FXStreet: USD/JPY stays under pressure after declining heavily during the post-Fed meeting session. The market smells fear in the Fed’s dot-plot, Chairman Powell’s speech, US-China trade worries remain on the cards. Japanese Machinery Orders can offer intermediate moves with all eyes on the US tariff decision by December 15. USD/JPY holds modestly changed to 108.55 as Asian traders enter for Thursday’s session. Markets recently responded to the Federal Open Market Committee’s (FOMC) dovish stunt by broad US dollar (USD) weakness.

 

Moving on, Japan’s October month Machinery Orders, expected 0.9% versus -2.9% prior MoM, can entertain short-term traders amid eyes on trade headlines. Also affecting the pair moves will be the election in the United Kingdom (UK). The British election will pave the way for Brexit proceedings. The latest polls signal a hung parliament and further challenges to the likely re-elected present Prime Minister Boris Johnson.

 

Unless providing a daily closing beyond the 200-day Simple Moving Average (SMA) level of 108.80, prices can keep grinding lower to November lows near 107.90.

 

Global Markets

Reuters: Asian stocks edged higher on Thursday after the Federal Reserve signaled rate settings were likely to remain accommodative but the imminent UK election and a deadline for Sino-U.S. trade talks kept investors cautious. Capping broader gains was a fall in oil prices after data showed an unexpected increase in U.S. crude inventories, which hit some energy stocks in the region. The Fed kept interest rates unchanged, as expected, at its policy meeting on Wednesday but indicated interest rates would remain on hold, which nudged Wall Street stocks higher. That helped MSCI's broadest index of Asia-Pacific shares outside Japan  to rise 0.2%. Japan's Nikkei stock index climbed 0.11% and U.S. stock futures rose 0.06%. Australian shares were down 0.29%, however, weighed by the energy sector after the fall in oil prices.

 

Against the euro, sterling was little changed at 84.36 pence, close to the highest since May 2017. The pound traded at $1.3200, just shy of its highest since March.
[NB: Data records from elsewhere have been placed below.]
Relaxed surfaces of La3IrO7 (Cmcm)

Miller indices refer to the conventional cell with roughly a = 11.2 Å, b = 7.4 Å, c = 7.6 Å. A slab's termination, or an adsorbate's site, needn't be the most stable one. Unless it was free, the lattice is the bulk crystal's, which may come from another functional.

A (101) slab with O2H added as an adsorbate (1 H, 12 Ir, 36 La and 86 O atoms, net moment 2.9 μB), relaxed in r2SCAN with the first 42 atoms held:
135
Lattice="14.8969 0 0 -7.4481 13.5905 0 0 0 25.0972" pbc="T T F"
O 0.424 3.758 6.77
O 7.854 3.766 6.783
O 4.881 8.32 7.161
O 13.449 1.638 7.252
O 5.969 1.664 7.265
O -2.203 8.434 7.367
O 7.617 11.628 7.437
O 3.49 4.78 7.53
O 10.945 4.757 7.532
O 9.882 8.014 7.539
O 2.079 8.202 7.5
O 0.141 11.568 7.545
O 1.336 1.292 7.73
O 8.736 1.282 7.721
La 1.44 5.629 7.971
La 8.903 5.618 7.989
Ir -0.004 2.583 8.125
Ir 7.414 2.596 8.134
La -0.089 9.305 8.128
La -5.286 12.525 8.109
La 2.106 12.609 8.081
La 3.814 2.589 8.174
La 11.366 2.593 8.155
Ir 3.571 9.189 8.19
Ir -3.824 9.25 8.231
La 7.24 9.44 8.188
La -2.387 6.235 8.381
La 5.07 6.176 8.405
La -1.381 13.087 8.424
La 6.096 13.058 8.422
O -2.735 10.836 8.638
O -1.446 3.883 8.707
O 5.986 3.896 8.723
O 5.102 10.591 8.679
O 11.362 0.215 8.848
O 7.215 7.052 8.797
O 3.907 0.26 8.873
O -0.218 6.964 8.919
O -5.349 10.296 9.021
O 2.336 10.365 9.099
O 1.265 3.593 9.273
O 8.67 3.603 9.306
O -0.676 1.509 9.747
O 6.758 1.508 9.735
O -3.031 8.28 9.745
O 4.46 8.335 9.793
O 2.575 6.16 10.056
O 9.736 6.255 10.227
O -6.267 12.928 10.16
O 1.369 13.013 10.242
O -0.334 9.511 10.425
O 3.969 2.686 10.494
O 11.42 2.677 10.501
O 7.161 9.458 10.514
O -2.415 5.807 10.793
O 5.247 5.968 10.823
O -1.43 12.662 10.773
O 5.993 12.779 10.849
La -1.335 3.592 11.104
La 6.118 3.555 11.132
La 5.047 10.355 11.123
La -2.4 10.361 11.159
Ir -0.037 0.426 11.309
Ir 7.43 0.413 11.306
La 11.064 0.402 11.313
Ir -3.748 7.218 11.284
Ir 3.715 7.221 11.256
La 7.493 7.179 11.259
La 3.884 0.428 11.357
La 9.764 4.035 11.446
La -0.114 7.239 11.355
La 2.395 4.102 11.461
La 1.279 10.849 11.489
La 8.751 10.845 11.52
O 1.348 1.675 11.747
O 2.16 8.434 11.697
O 8.843 1.746 11.824
O 9.845 8.614 11.811
O 0.29 4.963 12.083
O 3.425 11.716 12.099
O -4.012 11.77 12.12
O 7.714 4.912 12.2
O 6.023 1.393 12.348
O -2.302 8.163 12.318
O 13.582 1.51 12.434
O 4.82 8.321 12.48
O 3.086 6.079 12.81
O 10.4 6.129 12.777
O -6.839 12.915 12.849
O 0.687 12.891 12.856
O -1.203 10.797 13.252
O 6.157 10.84 13.311
O 5.026 4.026 13.373
O 7.615 7.506 13.643
O 10.981 0.538 13.736
O -2.021 4.274 13.734
O 3.506 0.632 13.786
O 0.205 7.354 13.844
O 10.416 3.439 13.902
O 2.307 3.68 13.901
O 1.418 10.48 13.881
O 8.825 10.536 13.927
La 2.436 8.154 14.102
La 1.295 1.344 14.204
La 8.803 1.299 14.178
La 9.805 8.121 14.229
Ir 11.217 5.179 14.272
Ir 3.756 5.079 14.413
La 12.654 1.96 14.504
La 0.279 4.963 14.45
La 7.288 5.166 14.505
La -4.003 11.831 14.475
Ir 0.013 11.807 14.465
La 3.558 11.799 14.452
Ir 7.379 11.825 14.505
La 5.272 1.885 14.613
La -1.476 8.798 14.621
La 5.919 8.763 14.617
O -1.26 13.16 14.843
O 7.309 2.847 14.897
O 5.141 6.417 14.885
O -2.764 6.656 14.935
O 6.082 13.142 14.873
O -3.542 9.669 15.004
O 9.502 5.856 15.089
O 3.88 9.627 15.119
O -0.192 2.754 15.193
O 2.404 5.996 15.367
O 1.451 12.732 15.354
O -6.07 12.789 15.362
O -0.483 10.681 15.827
O 4.19 3.899 15.946
O 6.938 10.688 15.865
O 5.386 4.302 16.722
H 5.047 5.114 17.126

A (101) slab with O2H added as an adsorbate (1 H, 12 Ir, 36 La and 86 O atoms, net moment 0.5 μB), relaxed in r2SCAN with the first 42 atoms held:
135
Lattice="14.8969 0 0 -7.4481 13.5905 0 0 0 25.0972" pbc="T T F"
O 0.424 3.758 6.77
O 7.854 3.766 6.783
O 4.881 8.32 7.161
O 13.449 1.638 7.252
O 5.969 1.664 7.265
O -2.203 8.434 7.367
O 7.617 11.628 7.437
O 3.49 4.78 7.53
O 10.945 4.757 7.532
O 9.882 8.014 7.539
O 2.079 8.202 7.5
O 0.141 11.568 7.545
O 1.336 1.292 7.73
O 8.736 1.282 7.721
La 1.44 5.629 7.971
La 8.903 5.618 7.989
Ir -0.004 2.583 8.125
Ir 7.414 2.596 8.134
La -0.089 9.305 8.128
La -5.286 12.525 8.109
La 2.106 12.609 8.081
La 3.814 2.589 8.174
La 11.366 2.593 8.155
Ir 3.571 9.189 8.19
Ir -3.824 9.25 8.231
La 7.24 9.44 8.188
La -2.387 6.235 8.381
La 5.07 6.176 8.405
La -1.381 13.087 8.424
La 6.096 13.058 8.422
O -2.735 10.836 8.638
O -1.446 3.883 8.707
O 5.986 3.896 8.723
O 5.102 10.591 8.679
O 11.362 0.215 8.848
O 7.215 7.052 8.797
O 3.907 0.26 8.873
O -0.218 6.964 8.919
O -5.349 10.296 9.021
O 2.336 10.365 9.099
O 1.265 3.593 9.273
O 8.67 3.603 9.306
O -0.664 1.484 9.744
O 6.756 1.504 9.735
O -3.041 8.285 9.747
O 4.442 8.325 9.804
O 2.655 6.14 10.045
O 9.727 6.252 10.22
O 1.326 12.998 10.209
O -6.077 13.046 10.296
O -0.345 9.512 10.413
O 3.942 2.685 10.484
O 11.411 2.708 10.475
O 7.165 9.459 10.518
O -2.414 5.833 10.789
O 5.247 6.005 10.838
O -1.434 12.663 10.774
O 6.148 12.667 10.794
La -1.325 3.561 11.12
La 5.056 10.389 11.119
La 6.084 3.545 11.157
La -2.42 10.369 11.178
La 3.853 0.373 11.312
Ir 7.431 0.416 11.301
La 11.069 0.435 11.335
Ir -3.767 7.223 11.284
Ir 3.704 7.222 11.256
La 7.543 7.195 11.254
Ir -0.037 0.454 11.356
La 9.772 4.036 11.441
La -0.197 7.252 11.364
La 2.379 4.069 11.509
La 1.263 10.855 11.483
La 8.725 10.907 11.566
O 2.152 8.403 11.67
O 8.878 1.733 11.804
O 9.797 8.607 11.806
O 1.103 1.857 11.901
O 0.279 5.003 12.071
O 3.427 11.748 12.077
O 7.712 4.9 12.208
O -4.011 11.722 12.196
O 13.34 1.396 12.313
O -2.356 8.168 12.342
O 6.132 1.403 12.378
O 4.74 8.329 12.482
O 3.108 6.117 12.795
O 10.392 6.153 12.791
O 0.678 12.897 12.838
O -6.869 12.987 12.932
O -1.101 10.705 13.184
O 4.927 3.978 13.298
O 6.113 10.82 13.293
O 3.476 0.713 13.505
O -2.109 4.211 13.586
O 7.591 7.51 13.647
O 10.891 0.566 13.767
O 0.163 7.386 13.822
O 10.268 3.5 13.95
O 2.268 3.764 13.931
O 1.474 10.512 13.865
O 8.766 10.558 13.949
La 2.395 8.166 14.111
La 8.706 1.33 14.172
La 9.775 8.196 14.219
Ir 11.176 5.182 14.287
La 0.179 4.995 14.426
Ir 0.003 11.781 14.435
La 1.454 1.371 14.484
La 12.639 1.922 14.463
Ir 3.747 5.034 14.473
La 7.36 5.14 14.492
La 3.529 11.82 14.453
Ir 7.306 11.83 14.52
La -1.519 8.803 14.645
La 5.897 8.786 14.623
La -4.013 11.965 14.583
La 5.139 1.889 14.711
O 5.113 6.327 14.825
O -1.36 13.036 14.759
O 5.958 13.106 14.874
O 7.24 2.877 15.009
O -2.677 6.565 14.961
O -3.562 9.748 14.991
O -0.235 2.775 15.143
O 9.519 5.94 15.137
O 3.864 9.618 15.117
O 2.357 6.026 15.322
O 1.378 12.76 15.348
O -6.206 12.737 15.44
O 4.218 3.944 15.846
O -0.447 10.625 15.794
O 6.846 10.666 15.855
O 3.399 0.778 16.077
H 3.257 0.786 17.027

A (101) slab with O2H added as an adsorbate (1 H, 12 Ir, 36 La and 86 O atoms, net moment 2.8 μB), relaxed in r2SCAN with the first 42 atoms held:
135
Lattice="14.8969 0 0 -7.4481 13.5905 0 0 0 25.0972" pbc="T T F"
O 0.424 3.758 6.77
O 7.854 3.766 6.783
O 4.881 8.32 7.161
O 13.449 1.638 7.252
O 5.969 1.664 7.265
O -2.203 8.434 7.367
O 7.617 11.628 7.437
O 3.49 4.78 7.53
O 10.945 4.757 7.532
O 9.882 8.014 7.539
O 2.079 8.202 7.5
O 0.141 11.568 7.545
O 1.336 1.292 7.73
O 8.736 1.282 7.721
La 1.44 5.629 7.971
La 8.903 5.618 7.989
Ir -0.004 2.583 8.125
Ir 7.414 2.596 8.134
La -0.089 9.305 8.128
La -5.286 12.525 8.109
La 2.106 12.609 8.081
La 3.814 2.589 8.174
La 11.366 2.593 8.155
Ir 3.571 9.189 8.19
Ir -3.824 9.25 8.231
La 7.24 9.44 8.188
La -2.387 6.235 8.381
La 5.07 6.176 8.405
La -1.381 13.087 8.424
La 6.096 13.058 8.422
O -2.735 10.836 8.638
O -1.446 3.883 8.707
O 5.986 3.896 8.723
O 5.102 10.591 8.679
O 11.362 0.215 8.848
O 7.215 7.052 8.797
O 3.907 0.26 8.873
O -0.218 6.964 8.919
O -5.349 10.296 9.021
O 2.336 10.365 9.099
O 1.265 3.593 9.273
O 8.67 3.603 9.306
O -0.676 1.505 9.746
O 6.758 1.51 9.737
O -3.037 8.286 9.747
O 4.467 8.332 9.798
O 2.595 6.161 10.045
O 9.742 6.245 10.227
O -6.255 12.93 10.165
O 1.367 13.013 10.242
O -0.34 9.515 10.426
O 3.969 2.685 10.495
O 11.417 2.675 10.501
O 7.16 9.453 10.515
O -2.401 5.824 10.786
O 5.253 5.965 10.826
O -1.434 12.664 10.774
O 5.998 12.76 10.843
La -1.335 3.588 11.112
La 6.115 3.554 11.135
La 5.048 10.347 11.128
La -2.403 10.37 11.16
Ir -0.039 0.421 11.308
Ir 7.426 0.415 11.308
La 11.068 0.397 11.311
Ir -3.745 7.217 11.284
Ir 3.72 7.216 11.254
La 7.496 7.179 11.258
La 3.876 0.432 11.363
La 9.77 4.027 11.446
La -0.131 7.243 11.35
La 2.389 4.099 11.459
La 1.282 10.849 11.483
La 8.745 10.847 11.52
O 2.167 8.433 11.688
O 1.343 1.677 11.756
O 8.842 1.749 11.827
O 9.828 8.601 11.81
O 0.29 4.975 12.07
O 3.426 11.709 12.101
O -4.017 11.77 12.126
O 7.725 4.908 12.204
O -2.317 8.17 12.326
O 6.021 1.395 12.353
O 13.568 1.491 12.425
O 4.82 8.296 12.498
O 3.079 6.079 12.801
O 10.427 6.122 12.781
O 0.681 12.881 12.849
O -6.842 12.911 12.852
O -1.227 10.805 13.264
O 6.162 10.819 13.309
O 5.006 4.026 13.372
O -2.058 4.235 13.612
O 10.966 0.537 13.728
O 7.607 7.492 13.653
O 3.498 0.636 13.799
O 0.188 7.364 13.824
O 2.277 3.68 13.892
O 1.4 10.471 13.877
O 8.829 10.533 13.928
O 10.365 3.443 13.972
La 2.42 8.152 14.091
La 1.282 1.345 14.206
La 8.782 1.283 14.18
La 9.801 8.13 14.222
Ir 11.203 5.166 14.292
La 0.22 4.969 14.428
Ir 3.717 5.058 14.416
La 12.636 1.965 14.489
La 7.339 5.151 14.499
La -4.008 11.831 14.479
Ir 0.006 11.808 14.465
La 3.557 11.797 14.453
Ir 7.374 11.818 14.503
La 5.258 1.91 14.63
La -1.479 8.802 14.63
La 5.915 8.755 14.638
O -1.243 13.18 14.846
O 7.302 2.849 14.904
O -2.705 6.597 14.948
O 6.067 13.125 14.866
O 5.145 6.355 14.992
O -3.547 9.661 15.011
O 9.52 5.884 15.125
O 3.876 9.62 15.105
O -0.222 2.765 15.179
O 2.36 5.995 15.333
O 1.455 12.721 15.349
O -6.082 12.786 15.363
O -0.494 10.688 15.832
O 6.936 10.674 15.86
O 4.161 3.91 15.961
H 5.204 5.406 16.433
O 5.25 4.465 16.77

A (101) slab (12 Ir, 36 La and 84 O atoms), relaxed in r2SCAN with the first 42 atoms held:
132
Lattice="14.8969 0 0 -7.4481 13.5905 0 0 0 25.0972" pbc="T T F"
O 0.424 3.758 6.77
O 7.854 3.766 6.783
O 4.881 8.32 7.161
O 13.449 1.638 7.252
O 5.969 1.664 7.265
O -2.203 8.434 7.367
O 7.617 11.628 7.437
O 3.49 4.78 7.53
O 10.945 4.757 7.532
O 9.882 8.014 7.539
O 2.079 8.202 7.5
O 0.141 11.568 7.545
O 1.336 1.292 7.73
O 8.736 1.282 7.721
La 1.44 5.629 7.971
La 8.903 5.618 7.989
Ir -0.004 2.583 8.125
Ir 7.414 2.596 8.134
La -0.089 9.305 8.128
La -5.286 12.525 8.109
La 2.106 12.609 8.081
La 3.814 2.589 8.174
La 11.366 2.593 8.155
Ir 3.571 9.189 8.19
Ir -3.824 9.25 8.231
La 7.24 9.44 8.188
La -2.387 6.235 8.381
La 5.07 6.176 8.405
La -1.381 13.087 8.424
La 6.096 13.058 8.422
O -2.735 10.836 8.638
O -1.446 3.883 8.707
O 5.986 3.896 8.723
O 5.102 10.591 8.679
O 11.362 0.215 8.848
O 7.215 7.052 8.797
O 3.907 0.26 8.873
O -0.218 6.964 8.919
O -5.349 10.296 9.021
O 2.336 10.365 9.099
O 1.265 3.593 9.273
O 8.67 3.603 9.306
O 6.761 1.509 9.734
O -0.63 1.503 9.757
O -3.042 8.279 9.751
O 4.495 8.349 9.762
O 2.662 6.22 9.949
O 9.731 6.241 10.221
O -6.072 12.967 10.222
O 1.342 13.01 10.223
O -0.346 9.502 10.426
O 3.956 2.7 10.505
O 11.432 2.678 10.489
O 7.15 9.435 10.531
O -2.401 5.821 10.8
O 5.195 5.994 10.841
O -1.421 12.657 10.772
O 6.01 12.692 10.776
La 6.097 3.521 11.138
La -1.307 3.554 11.108
La -2.402 10.378 11.15
La 5.06 10.411 11.117
Ir 3.651 7.286 11.194
Ir -0.02 0.427 11.316
La 3.653 0.425 11.318
Ir 7.422 0.406 11.311
La 11.197 0.404 11.336
Ir -3.767 7.211 11.284
La 7.504 7.165 11.256
La 9.767 4.009 11.429
La -0.188 7.234 11.371
La 2.389 4.103 11.503
La 1.249 10.889 11.481
La 8.742 10.86 11.495
O 2.153 8.5 11.613
O 8.847 1.727 11.838
O 9.795 8.581 11.808
O 1.388 1.751 11.851
O 0.284 4.952 12.105
O -4.018 11.742 12.141
O 3.405 11.723 12.1
O 7.7 4.879 12.191
O -2.333 8.166 12.327
O 6.046 1.391 12.378
O 13.453 1.492 12.402
O 4.704 8.311 12.49
O 2.935 6.201 12.586
O 10.374 6.117 12.777
O -6.858 12.898 12.84
O 0.646 12.903 12.895
O -1.2 10.754 13.251
O 6.081 10.859 13.363
O 5.08 3.962 13.536
O 7.538 7.466 13.667
O 10.982 0.497 13.796
O 3.479 0.605 13.784
O -2.028 4.273 13.753
O 0.192 7.349 13.841
O 10.387 3.445 13.87
O 1.431 10.479 13.876
O 8.772 10.496 13.91
O 2.409 3.69 14.002
La 2.43 8.1 14.075
La 1.283 1.32 14.215
La 8.83 1.305 14.184
La 9.773 8.121 14.219
Ir 11.223 5.18 14.261
La 12.663 1.951 14.501
La 0.29 4.964 14.475
La 7.36 5.095 14.491
La -3.954 11.82 14.474
Ir -0.009 11.777 14.472
La 3.499 11.756 14.451
Ir 7.397 11.836 14.504
La 5.303 1.781 14.572
La -1.499 8.775 14.638
Ir 3.822 4.924 14.664
La 5.938 8.827 14.652
O -2.757 6.644 14.94
O -1.372 13.048 14.856
O 6.184 13.217 14.892
O -3.567 9.64 15.01
O 7.31 2.8 15.054
O 9.519 5.866 15.095
O 5.173 6.15 15.137
O 3.874 9.559 15.126
O -0.179 2.782 15.188
O 2.425 5.954 15.405
O -6.025 12.745 15.355
O 1.398 12.726 15.371
O -0.468 10.628 15.831
O 6.919 10.71 15.871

In trade war news, U.S. President Donald Trump is expected to meet Thursday with top advisers to discuss tariffs on nearly $160 billion of Chinese consumer goods that are scheduled to take effect on Dec. 15, three sources told Reuters. Trump is expected to go ahead with the tariffs, a separate source told Reuters, which could scuttle efforts to end a 17-month long trade war between the world’s two-largest economies. The dollar index against a basket of six major currencies traded at 97.413. On Wednesday it fell to a four-month low after Powell it would take a significant pick-up in inflation to cause the Fed to raise rates.Treasury yields initially fell in reaction to Powell’s comments, but they rebounded slightly in Asia. The yield on benchmark 10-year Treasury notes rose to 1.7965%.

 

U.S. crude futures rose 0.26% to $58.91 a barrel in Asia. A report by OPEC released on Wednesday suggested that oil markets are tighter than previously thought. Traders are also focused on state oil company Saudi Aramco (2222.SE), whose shares surged the maximum permitted 10% above their IPO price on their Riyadh stock market debut on Wednesday, making it the world’s most valuable listed company.